5. Re:Fixed-point arithmetic by goodminton · 2013-11-21 19:04 · Score: 5, Informative
  
  Awesome link! I'm the OP and I really appreciate your response. The reason I'm looking into this is that I work with many scientists who use commercial software packages where they don't control the code or compiler and their results are archived and can be reanalyzed years later. I was recently helping someone revive an old server to perform just such a reanalysis and we had so much trouble getting the machine going again I started planning to clone/virtualize it. That got me thinking about where to put the virtual machine (dedicated hardware, cloud, etc) and it also got me curious about hypervisors. I found some papers indicating that commercial hypervisors can have variability in their floating point math performance and all of that culminated in my post. Thanks again.
Use infinite precision software packages by shutdown+-p+now · 2013-11-21 12:17 · Score: 4, Informative

What the title says - e.g. bignum for Python etc. It will be significantly slower, but the result is going to be stable at least for a given library version, and that is far easier to archive.
Your chances are pretty darned good by Red+Jesus · 2013-11-21 12:18 · Score: 5, Informative

Mathematica in particular uses adaptive precision; if you ask it to compute some quantity to fifty decimal places, it will do so.
In general, if you want bit-for-bit reproducible calculations to arbitrary precision, the MPFR library may be right for you.

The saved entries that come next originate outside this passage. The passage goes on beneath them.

Hf 8.336 9.204 21.802
Hf 0.499 0.454 22.913
Hf 5.75 0.452 22.916
Hf 0.497 3.955 22.915
Hf 5.75 3.954 22.917
Hf 0.497 7.455 22.907
Hf 5.749 7.453 22.91
O 1.643 2.206 23.339
O 4.452 2.208 23.296
O 6.894 2.202 23.336
O 9.7 2.207 23.287
O 1.641 5.708 23.334
O 4.45 5.708 23.287
O 6.894 5.706 23.331
O 9.699 5.71 23.283
O 1.643 9.202 23.332
O 4.452 9.203 23.282
O 6.895 9.201 23.332
O 9.701 9.206 23.277

A slab (Ag4Hf24O108Si24Ta4), relaxed in r2SCAN:
164
Lattice="10.5 0 0 0 10.5 0 0 0 29" pbc="T T F"
O 5.556 5.339 5.163
O 2.915 6.08 5.19
O 3.831 10.454 5.203
O 4.749 7.971 5.284
O 6.627 9.704 5.307
O 1.243 9.675 5.438
O 7.293 3.114 5.715
Si 4.431 6.442 5.669
O 9.223 9.119 5.705
Si 5.069 9.499 5.742
O 1.045 4.351 5.824
O 0.517 7.113 5.822
Si 2.395 0.167 6.001
O 1.891 1.73 6.056
O 9.864 2.401 6.127
Si 1.555 5.878 6.08
Si 6.113 4.17 6.162
Si 0.204 8.68 6.214
Si 7.862 9.688 6.383
Si 0.844 2.901 6.56
O 4.822 3.277 6.634
Si 8.362 2.306 6.693
O 8.015 0.734 6.872
O 4.457 6.346 7.283
O 5.171 9.845 7.341
O 6.718 4.893 7.5
O 2.683 10.059 7.488
O 7.599 8.615 7.598
O 1.917 5.953 7.661
O 0.293 8.938 7.821
Si 4.509 2.993 8.214
O 8.348 3.036 8.164
O 0.941 3.118 8.174
Si 3.371 5.82 8.346
Si 4.021 10.445 8.323
O 3.85 1.557 8.413
Si 7.117 3.914 8.744
O 3.652 4.265 8.763
O 5.883 2.924 9.05
Si 7.572 8.557 9.251
Si 0.175 8.885 9.434
O 3.595 6.834 9.557
Si 1.047 3.225 9.795
O 7.076 7.099 9.758
O 9.086 8.829 9.787
O 3.968 9.786 9.756
O 0.938 7.545 9.959
O 6.543 9.553 10.034
O 7.482 4.626 10.114
O 0.817 10.22 10.144
O 1.111 4.789 10.27
O 2.247 2.21 10.387
O 10.434 2.246 10.579
Si 6.861 5.923 10.844
Si 1.11 1.108 10.94
Si 5.135 9.647 10.874
Si 1.132 6.286 10.974
Si 4.031 6.806 11.106
O 5.276 5.755 11.243
O 4.674 8.225 11.614
O 5.061 0.41 11.826
O 2.584 6.42 11.788
O 10.368 6.419 11.941
O 7.711 6.049 12.186
O 1.601 0.774 12.468
Si 9.072 6.51 12.894
Ag 3.522 2.297 13.148
O 8.714 8.007 13.387
Ag 5.635 0.461 13.724
O 10.187 10.105 13.687
Si 1.145 0.231 13.976
O 9.476 5.509 14.095
Ag 5.012 8.37 14.248
Si 9.482 8.892 14.501
O 2.127 9.7 14.739
O 0.988 1.537 14.91
O 2.681 3.623 14.866
O 5.324 4.656 15.15
O 0.14 7.933 15.092
O 6.537 7.102 15.241
O 3.469 7.224 15.44
O 8.503 9.631 15.572
O 6.094 0.497 15.671
Ag 5.385 2.582 15.775
Hf 3.485 5.247 15.853
Ta 10.092 5.678 15.868
O 0.018 3.79 16.157
O 1.409 6.119 16.211
Hf 1.899 8.228 16.168
Ta 1.725 2.641 16.287
Ta 6.607 5.675 16.284
O 8.109 4.406 16.352
O 8.85 6.917 16.463
Ta 7.388 10.415 16.881
O 2.885 1.341 16.963
O 2.699 4.096 17.372
O 8.108 1.561 17.451
O 4.862 5.465 17.451
Hf 9.141 3.328 17.805
O 0.436 2.183 17.893
O 0.315 8.409 17.895
O 2.775 9.03 17.869
O 5.807 9.612 17.885
O 7.116 6.377 18.033
O 5.265 1.805 18.144
O 9.926 5.345 18.164
O 8.166 9.148 18.23
Hf 4.005 0.171 18.272
Hf 9.031 7.376 18.439
Hf 3.69 4.942 19.079
O 7.557 3.742 19.176
O 2.306 6.339 19.213
Hf 1.239 9.061 19.519
O 2.444 0.369 19.597
Hf 6.426 2.104 19.659
Hf 0.743 5.274 19.733
Hf 1.131 1.89 19.754
Hf 6.639 5.631 19.811
Hf 6.692 9.247 19.761
O 2.217 3.695 19.863
O 7.527 0.463 19.972
O 4.919 6.602 20.031
O 0.006 0.059 20.091
O 10.14 3.467 20.094
O 5.097 3.79 20.149
O 10.381 7.168 20.138
O 7.706 7.321 20.155
O 4.973 10.476 20.153
O 0.925 1.855 21.806
O 6.175 1.855 21.804
O 0.927 5.356 21.808
O 6.176 5.357 21.806
O 0.929 8.85 21.811
O 6.177 8.853 21.807
O 3.649 1.863 22
O 8.898 1.854 21.998
O 3.647 5.366 22.002
O 8.899 5.358 22.002
O 3.649 8.861 22.001
O 8.9 8.855 22.001
Hf 4.764 0.111 22.288
Hf 10.014 0.106 22.289
Hf 4.764 3.614 22.288
Hf 10.014 3.607 22.289
Hf 4.766 7.112 22.29
Hf 10.018 7.107 22.293
Hf 2.178 1.862 23.39
Hf 7.426 1.855 23.389
Hf 2.178 5.362 23.394
Hf 7.429 5.356 23.391
Hf 2.181 8.86 23.395
Hf 7.43 8.855 23.391
O 0.883 0.111 23.763
O 3.324 0.113 23.812
O 6.131 0.109 23.762
O 8.574 0.105 23.813
O 0.882 3.612 23.764
O 3.325 3.613 23.814
O 6.132 3.61 23.762
O 8.574 3.604 23.812
O 0.887 7.106 23.769
O 3.33 7.114 23.821
O 6.137 7.107 23.764
O 8.579 7.107 23.819

A slab (Ag4Hf24O108Si24Ta4), relaxed in r2SCAN:
164
Lattice="10.5 0 0 0 10.5 0 0 0 29" pbc="T T F"
O 7.792 6.409 5.193
O 9.318 0.576 5.306
O 6.5 4.325 5.346
O 5.131 6.697 5.301
O 0.735 9.336 5.33
O 4.4 3.028 5.383
O 9.634 3.344 5.476
O 7.236 1.981 5.631
O 1.735 3.892 5.568
O 2.828 7.731 5.59
O 10.344 5.91 5.684
Si 6.416 5.857 5.767
Si 5.953 2.95 5.947
O 9.013 8.357 5.946
Si 8.843 1.992 5.966
Si 9.833 9.723 6.043
Si 0.259 4.372 6.087
Si 9.035 6.769 6.148
Si 2.049 9.017 6.188
Si 3.193 3.701 6.296
O 2.794 10.474 6.295
Si 3.943 6.858 6.403
O 3.531 5.275 6.777
O 3.059 2.506 7.418
O 6.294 5.914 7.397
O 9.304 1.963 7.535
O 5.747 2.725 7.537
Si 2.815 0.906 7.648
O 4.352 7.884 7.639
O 9.842 10.011 7.643
O 0.318 4.396 7.714
O 8.743 6.346 7.721
O 1.593 8.544 7.67
O 1.346 0.961 8.339
Si 10.226 0.905 8.369
O 3.918 0.04 8.533
Si 7.461 5.685 8.499
O 7.516 4.09 8.816
Si 5.889 3.586 8.91
O 4.643 4.67 8.869
Si 4.334 9.014 8.907
O 2.447 6.399 9.095
Si 1.841 7.912 9.163
Si 0.483 4.146 9.315
O 2.076 4.032 9.608
Si 3.268 5.112 9.644
O 5.664 9.107 9.821
O 9.925 0.482 9.912
O 3.087 8.641 9.89
O 10.086 5.317 10.006
O 7.523 6.337 9.969
O 10.479 2.82 10.081
O 0.529 8.067 10.099
O 5.655 3.04 10.419
Si 8.757 5.711 10.853
Si 0.007 1.486 11.04
O 3.869 5.093 11.167
Si 5.861 9.595 11.399
O 7.142 0.122 11.504
Si 4.743 3.761 11.612
O 8.209 4.435 11.645
Si 0.174 7.708 11.646
O 1.432 1.147 11.747
O 9.249 6.93 11.787
O 4.538 10.494 11.817
O 3.751 2.634 12.112
O 9.382 1.524 12.18
O 1.408 6.9 12.321
O 6.044 8.351 12.373
Si 7.926 0.992 12.626
Ta 3.131 0.882 12.707
O 5.761 4.439 12.701
O 0.065 8.852 12.798
Si 7.308 3.972 12.895
Ag 4.441 6.947 12.896
O 7.137 2.372 12.968
Ag 8 8.344 13.528
O 2.61 9.621 13.591
Ta 1.595 8.111 13.887
O 8.033 0.162 13.998
O 8.026 4.641 14.172
O 3.465 1.447 14.413
O 2.878 6.691 14.413
Ag 5.377 2.113 15.151
O 9.868 2.178 15.284
O 0.154 4.849 15.422
O 0.746 7.7 15.525
Ag 1.517 1.665 15.573
Ta 9.04 3.823 15.609
Hf 8.695 0.488 15.918
O 7.361 2.681 15.938
Hf 1.891 5.666 15.853
O 10.239 9.914 16.307
O 2.88 4.158 16.526
O 7.594 9.335 16.501
O 8.666 4.458 17.368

It computes correctly-rounded special functions to arbitrary accuracy. If you write a program that calls MPFR routines, then even if your own approximations are not correctly-rounded, they will at least be reproducible.
If you want to do your calculations to machine precision, you can probably rely on C to behave reproducibly if you do two things: use a compiler flag like -mpc64 on GCC to force the elementary floating point operations (addition, subtraction, multiplication, division, and square root) to behave predictably, and use a correctly-rounded floating point library like crlibm (Sun also released a version of this at one point) to make the transcendental functions behave predictably.

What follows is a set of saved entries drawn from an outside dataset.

Se 7.571 1.452 1.322
Se 9.689 -7.141 1.384
Hg 5.813 -2.858 2.732
Be 8.625 -0.008 2.667

One Se vacancy (Be12Hg12Se23, charge -1, atomic moments summing to 0.7 μB), relaxed in r2SCAN:
47
Lattice="2.8713 -8.614 -5.422 2.8713 8.614 -5.422 8.614 -2.8713 5.422" pbc="T T T"
Hg 5.619 -2.827 -8.365
Be 8.63 -0.33 -7.991
Se 4.423 1.099 -6.954
Se 4.209 -4.531 -6.839
Se 7.108 -1.207 -6.719
Be 5.721 -5.419 -5.574
Hg 2.959 2.721 -5.572
Be 5.642 0.011 -5.464
Hg 8.487 2.905 -5.451
Be 5.694 5.675 -5.501
Hg 8.691 -2.917 -5.355
Hg 3.831 -8.507 -4.521
Se 12.541 -4.193 -4.207
Se 4.581 -1.386 -4.05
Se 10.394 -1.396 -4.058
Se 6.744 1.416 -4.051
Se 4.614 4.277 -4.095
Se 6.774 -4.265 -4.043
Hg 3.735 -5.857 -3.664
Hg 8.58 -5.762 -2.66
Be 11.517 -2.882 -2.725
Be 5.652 -2.832 -2.682
Hg 2.71 -0.012 -2.659
Hg 8.587 0.02 -2.686
Be 11.457 2.845 -2.703
Be 5.66 2.866 -2.704
Se 4.211 -4.018 -1.477
Se 7.068 -7.576 -1.403
Se 9.992 -3.908 -1.388
Se 7.16 3.928 -1.398
Se 1.352 -1.771 -1.264
Se 7.104 -1.764 -1.341
Se 4.176 1.827 -1.297
Se 10.038 1.775 -1.325
Se 10.149 -9.708 -1.221
Be 8.629 -8.588 -0.039
Be 8.551 -2.869 -0.007
Be 8.598 2.891 -0.001
Hg 11.315 -5.683 0.137
Hg 5.672 0.031 0.071
Se 7.492 -4.351 1.324
Se 9.643 -1.402 1.318
Se 9.687 -7.257 1.43
Se 3.946 -1.537 1.365
Se 7.489 1.455 1.356
Be 8.528 -0.016 2.729
Hg 5.905 -2.826 2.864

One Hg vacancy (Be12Hg11Se24, charge -2), relaxed in r2SCAN:
47
Lattice="2.8713 -8.614 -5.422 2.8713 8.614 -5.422 8.614 -2.8713 5.422" pbc="T T T"
Hg 5.618 -2.733 -8.289
Se 4.354 -4.64 -6.808
Se 7.169 -1.061 -6.821
Se 4.311 1.071 -6.815
Hg 8.606 -2.86 -5.458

False assumption by bertok · 2013-11-21 15:26 · Score: 4, Informative

This assumption by the OP:

Mathematica generates the result based on the combination of software version, operating system, hypervisor, firmware and hardware that are running at that time.
... is entirely wrong. One of the defining features of Mathematica is symbolic expression rewriting and arbitrary-precision computation to avoid all of those specific issues. For example, the expression:
N[Sin[1], 50]
Will always evaluate to exactly:
0.84147098480789650665250232163029899962256306079837
And, as expected, evaluating to 51 digits yields:
0.841470984807896506652502321630298999622563060798371
Notice how the last digit in the first case remains unchanged, as expected.

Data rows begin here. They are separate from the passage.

Al -3.12 12.829 2.982

Ag in place of one Te atom (Ag13Al12Te23, charge -3), loosely relaxed in r2SCAN:
48
Lattice="-9.5672 3.1891 -6.043 -3.1891 9.5672 6.043 3.1891 9.5672 -6.043" pbc="T T T"
Ag -6.181 14.215 -9.612
Ag -6.333 9.611 -9.058
Al -3.937 13.562 -8.528
Te -7.933 7.85 -7.586
Te -7.959 14.149 -7.489
Te -4.753 11.197 -7.381
Ag -9.52 16.055 -6.068
Al -6.485 6.13 -5.977
Ag -9.559 9.454 -5.959
Al -6.388 12.629 -5.97
Ag -3.09 9.479 -5.912
Ag -7.173 3.987 -5.002
Te -4.824 14.349 -4.672
Te 1.414 7.922 -4.574
Te -7.745 17.634 -4.612
Te -4.945 7.944 -4.542
Te -1.333 11.141 -4.505
Te -7.882 11.146 -4.413
Al -6.258 15.984 -3.184
Ag -3.125 12.775 -3.08
Ag -3.267 6.365 -2.981
Al -6.343 9.517 -3
Al 0.032 9.498 -2.975
Ag -9.556 12.884 -2.921
Te -1.59 1.744 -1.62
Te -8.031 8.092 -1.616
Te -7.812 14.649 -1.645
Te -1.591 14.563 -1.555
Te -4.715 17.477 -1.618
Te -1.59 8.058 -1.458
Te -4.736 11.05 -1.541
Te -11.248 11.144 -1.495
Te -4.653 4.541 -1.399
Ag -6.268 6.454 -0.159
Al -9.488 9.696 -0.108
Ag -6.461 12.708 -0.087
Al -3.164 9.599 -0.009
Al -3.261 15.945 -0.027
Ag -0.073 0.166 0.084
Al -2.989 3.226 0.098
Te -8.418 11.468 1.444
Te -4.667 8.075 1.52
Te -1.704 11.238 1.469
Te -4.727 14.334 1.461
Te -1.572 4.688 1.773
Ag -6.57 9.862 2.838
Al -3.133 6.437 2.959
Al -3.182 12.836 2.998

Ag in place of one Te atom (Ag13Al12Te23, charge -2, atomic moments summing to 0.4 μB), loosely relaxed in r2SCAN:
48
Lattice="-9.5672 3.1891 -6.043 -3.1891 9.5672 6.043 3.1891 9.5672 -6.043" pbc="T T T"
Ag -5.894 14.096 -9.419
Ag -6.291 9.633 -9.083
Al -3.643 12.95 -8.816
Te -7.974 7.946 -7.629
Te -7.915 14.179 -7.528
Te -4.746 11.07 -7.268
Al -6.512 6.247 -6.131
Ag -9.513 16.035 -6.062
Al -6.378 12.656 -5.979
Ag -9.602 9.492 -5.943
Ag 3.082 9.746 -5.918
Ag -3.062 9.356 -5.788
Ag -7.177 4.119 -5.168
Te -4.81 14.36 -4.673
Te -7.754 17.621 -4.606
Te -5.022 7.893 -4.509
Te 1.417 7.952 -4.529
Te -1.372 11.159 -4.49
Te -7.899 11.184 -4.435
Al -6.224 16.001 -3.19
Ag -3.281 6.355 -2.975
Al -6.39 9.54 -3.013
Al 0.009 9.533 -2.961
Ag -3.163 12.77 -3.049
Ag -9.563 12.903 -2.913
Te -7.821 14.684 -1.674
Te -1.593 1.825 -1.551
Te -8.081 8.096 -1.646
Te -4.702 17.494 -1.601
Te -1.618 8.085 -1.466
Te -4.799 11.061 -1.521
Te -11.236 11.15 -1.482
Te -1.585 14.545 -1.544
Te -4.79 4.582 -1.435
Ag -6.322 6.531 -0.14
Al -9.521 9.669 -0.096
Ag -6.477 12.801 -0.079
Al -3.186 9.628 -0.013
Al -3.227 15.968 -0.037
Al -3.114 3.28 0.076
Te -4.657 8.067 1.517
Te -1.722 11.248 1.478
Te -8.332 11.391 1.495
Te -4.717 14.382 1.457
Te -1.628 4.694 1.73
Ag -6.459 9.82 2.906
Al -3.142 6.435 2.975
Al -3.189 12.866 2.99

Ag in place of one Al atom (Ag13Al11Te24, charge -2), relaxed in r2SCAN:
48
Lattice="-9.5672 3.1891 -6.043 -3.1891 9.5672 6.043 3.1891 9.5672 -6.043" pbc="T T T"
Ag -6.399 12.767 -12.035
Ag -6.354 9.533 -9.116
Al -3.18 12.651 -9.103
Te -4.752 11.246 -7.683
Te -7.978 7.842 -7.558
Te -8.04 14.275 -7.64
Al -6.368 6.377 -6.053
Ag -3.266 9.586 -6.1
Al -0.066 12.764 -6.054
Ag -9.562 9.572 -5.997
Ag -6.388 12.748 -6.049
Al -6.361 19.076 -6.044
Ag -3.166 15.908 -5.938
Te -1.542 11.171 -4.58
Te -7.799 4.776 -4.537
Te -4.948 7.982 -4.528
Te 1.421 7.995 -4.494
Te -7.797 17.481 -4.539
Te -7.904 11.097 -4.445
Te -4.853 14.363 -4.439
Ag -9.605 6.375 -3.065
Ag -3.205 6.399 -3.01
Al -6.48 9.541 -3.016
Al -0.03 9.676 -3.032
Ag -9.571 12.721 -2.972
Ag -3.165 12.783 -2.96
Al -6.268 15.937 -3.031
Al 0.003 15.942 -3
Te -4.811 4.635 -1.551
Te -1.609 1.749 -1.498
Te -7.971 8.015 -1.476
Te -1.579 8.124 -1.525
Te -11.179 11 -1.45
Te -4.779 10.974 -1.531
Te -7.958 14.526 -1.536
Te -1.578 14.517 -1.458
Te -4.775 17.444 -1.462
Ag -6.325 12.788 -0.067
Al -3.173 9.564 -0.01
Ag 0.006 12.717 -0.025
Al -3.181 15.986 0.009
Te -8.046 11.151 1.418
Te -1.787 4.794 1.478
Te -4.614 7.986 1.531
Te -1.732 11.156 1.533
Te -4.638 14.367 1.513
Ag -6.384 9.572 3.021
Al -3.19 12.758 3.025

Ag in place of one Al atom (Ag13Al11Te24, charge -1, atomic moments summing to 0.7 μB), relaxed in r2SCAN:
48
Lattice="-9.5672 3.1891 -6.043 -3.1891 9.5672 6.043 3.1891 9.5672 -6.043" pbc="T T T"
Ag -6.395 12.773 -12.043
Ag -6.358 9.506 -9.135
Te -4.781 11.263 -7.715
Te -7.976 7.844 -7.556
Te -8.011 14.252 -7.648
Al -6.366 6.383 -6.053
Ag -3.279 9.613 -6.105
Al -0.05 12.757 -6.059
Ag -9.55 15.905 -6.071
Ag -9.569 9.559 -6.001
Ag -6.37 12.743 -6.018
Ag -3.168 15.922 -5.957
Al -6.356 19.088 -6.042
Te -1.531 11.176 -4.564
Te -7.803 4.784 -4.54
Te -4.943 7.997 -4.535
Te 1.437 7.987 -4.506
Te -7.92 11.098 -4.452
Te -7.787 17.47 -4.542
Te -4.859 14.397 -4.444
Al -6.354 3.116 -3.074
Ag -9.6 6.381 -3.073
Ag -3.216 6.4 -3.02
Al -6.468 9.551 -3.013
Al -0.038 9.623 -3.033
Ag -9.582 12.718 -2.971
Ag -3.181 12.781 -2.972
Al -6.288 15.941 -2.983
Al 0.007 15.943 -2.996
Te -1.603 1.741 -1.503
Te -4.808 4.642 -1.539
Te -7.972 8.024 -1.482
Te -1.591 8.108 -1.517
Te -4.779 10.982 -1.528
Te -7.966 14.509 -1.525
Te -1.592 14.502 -1.471
Te -4.771 17.462 -1.456
Te -11.182 10.999 -1.446
Ag -6.328 12.781 -0.057
Al -3.171 9.568 -0.001
Al -3.193 15.977 0.025
Te -8.048 11.149 1.434
Te -1.78 4.784 1.49
Te -4.614 7.979 1.528
Te -1.724 11.16 1.531
Te -4.646 14.361 1.519
Ag -6.373 9.57 3.014
Al -3.188 12.76 3.027

Al in place of one Te atom (Ag12Al13Te23, charge +3), relaxed in r2SCAN:
48
Lattice="-9.5672 3.1891 -6.043 -3.1891 9.5672 6.043 3.1891 9.5672 -6.043" pbc="T T T"
Ag -6.461 9.476 -9.122
Ag -6.9 16.366 -8.611
Al -2.91 12.247 -8.44
Te -8.006 7.843 -7.511
Te -4.95 11.142 -7.451
Te -7.961 14.134 -7.544
Al -6.401 6.348 -6.136
Ag -9.508 9.654 -6.025
Al -6.385 19.03 -6.013
Ag -3.247 9.491 -5.949
Al -6.399 12.78 -5.934
Al 0.011 12.766 -5.936
Te -5.033 7.856 -4.479
Te 1.486 7.991 -4.526
Te -1.463 11.134 -4.514
Te -4.823 14.331 -4.543
Te -7.861 17.506 -4.532
Te -7.879 11.214 -4.432
Al -6.234 16.007 -3.143
Al -0.21 15.991 -3.142
Ag -3.165 6.411 -3.046
Al -0.018 9.538 -3.014
Al -6.396 9.577 -3.015
Ag -3.132 12.755 -2.975
Ag -9.491 12.822 -2.746
Te -1.583 1.85 -1.521
Te -4.739 4.634 -1.481
Te -7.95 8.09 -1.475
Te -1.596 8.086 -1.503
Te -11.154 10.974 -1.514
Te -4.745 11.003 -1.536
Te -1.572 14.517 -1.484
Te -7.784 14.57 -1.516
Te -4.779 17.502 -1.544
Al -10.198 13.292 -0.103
Ag -6.322 6.367 0.018
Al -3.135 9.597 -0.007
Ag 0.006 12.688 -0.028
Ag -6.14 12.808 -0.04
Al -3.172 16.013 -0.037
Te -8.369 11.502 1.309
Te -1.773 4.936 1.485
Te -4.752 8.121 1.48
Te -4.597 14.432 1.518
Te -1.672 11.134 1.576
Al -3.139 12.806 2.967
Ag -6.398 9.738 3.067
Ag -3.33 9.51 5.854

This is explained at length in the documentation, and also in numerous Wolfram blog articles that go on about the details of the algorithms used to achieve this on a range of processors and operating systems. The (rare) exceptions are marked as such in the help and usually have (slower) arbitrary-precision or symbolic variants. For research purposes, Mathematica comes with an entire bag of tools that can be used to implement numerical algorithms to any precision reliably.
Conclusion: The author of the post didn't even bother to flip through the manual, despite having strict requirements spanning decades. He does however have the spare time to post on Slashdot and waste everybody else's time.